When I left for my vacation on September 23, the leaves were golden and red and those that had fallen were crunchy under your feet. As I traveled west, returning to the coast and my childhood home, I was reminded that not all places go through such dramatic colour change. Passing across the continental divide and driving through places like Salmon Arm, Hope and finally Vancouver, I found that fall hadn't quite arrived. Deciduous trees in my parents' neighbourhood were still green; just about to change. Lawns were still lush. There was no crunch, crunch, crunch, as the kids walked down the street to school.
When we left on the 9th of October to head home, things were just starting to change. Leaves were changing (to brown instead of orange, yellow and red) and some were starting to fall; often to form damp clumps in the ditches and gutters. Back home in Alberta I found I was happy to see a nice thick coating of brittle leaves from the paper birch in our front yard. All the trees are well on their way to becoming bare and in fact most are now looking nicely ready for winter: Naked branches contrast on bright blue skies. This is the autumn I never had as a kid. I like living in a place that has four definite seasons - even if one of them is blindingly cold.

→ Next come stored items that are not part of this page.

Estimates for ideal, clean interfaces

Compound	Method	Remark	Work of separation per unit area [J/m^2]
TaO₂(101) [P4₂/mnm] on top of IrO₂(100) [P4₂/mnm]	ML-r2SCAN+rVV10	-	3.45
PdGe(011) [Pnma] on top of Fe(110) [Im3̄m]	ML-r2SCAN+rVV10	-	2.89
Cr₃C(010) [Pnma] on top of NiGe(011) [Pnma]	ML-r2SCAN+rVV10	-	3.97
NbTe₂(201̄) [C2/m] on top of In(101) [I4/mmm]	ML-r2SCAN+rVV10	-	0.62
PrMg(110) [Pm3̄m] on top of ThRh₃(110) [Pm3̄m]	ML-r2SCAN+rVV10	-	3.97
BaHBr(001) [P4/nmm] on top of SrMg₂N₂(0001) [P3̄m1]	ML-r2SCAN+rVV10	-	0.29
ThRh₃(111) [Pm3̄m] on top of BaTiO₃(112̄0) [R3m]	ML-r2SCAN+rVV10	this method failed a lab check: work of separation	1.46
Th(100) [Fm3̄m] on top of Ti₂AlN(0001) [P6₃/mmc]	ML-r2SCAN+rVV10	-	3.04
P4/nmm Ta2Se(001) on I41md TaP(001)	ML-r2SCAN+rVV10	-	2.64
AuSn₄(010) [Ccce] on top of KCl(110) [Fm3̄m]	ML-r2SCAN+rVV10	this method failed a lab check: work of separation	0.28
TiRe(110) [Pm3̄m] on top of Pm(0001) [P6₃/mmc]	ML-r2SCAN+rVV10	-	3.22
Fddd SrN6(001) on Fm-3m MgO(100)	ML-r2SCAN+rVV10	-	0.51
LiGa(110) [Fd3̄m] on top of HoMg(110) [Pm3̄m]	ML-r2SCAN+rVV10	-	1.77
Cs(110) [Im3̄m] on top of CdS(101̄0) [P6₃mc]	ML-r2SCAN+rVV10	this method failed a lab check: work of separation	0.63
PdGe(011) [Pnma] on top of AlInAs₂(100) [P4̄m2] [zincblende (110)]	ML-r2SCAN+rVV10	this method failed a lab check: work of separation	1.36
ScAs(100) [Fm3̄m] on top of Co(101̄0) [P6₃/mmc]	ML-r2SCAN+rVV10	-	2.56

The onset of a change in seasons has brought about a change in staff as well. Jo-Anne has obtained full-time work with a local properties management company and will be leaving her daytime interpretive work behind her. She will remain with us for weekend and evening programs and visitor services shifts. We wish Jo-Anne the best of luck in her new field. Joining us is Caroline. This transplanted American comes to us fresh from completing her degree in Environmental Policy and an internship at the Thomas Irving Dodge Nature Centre in Minnesota. Welcome aboard Carrie.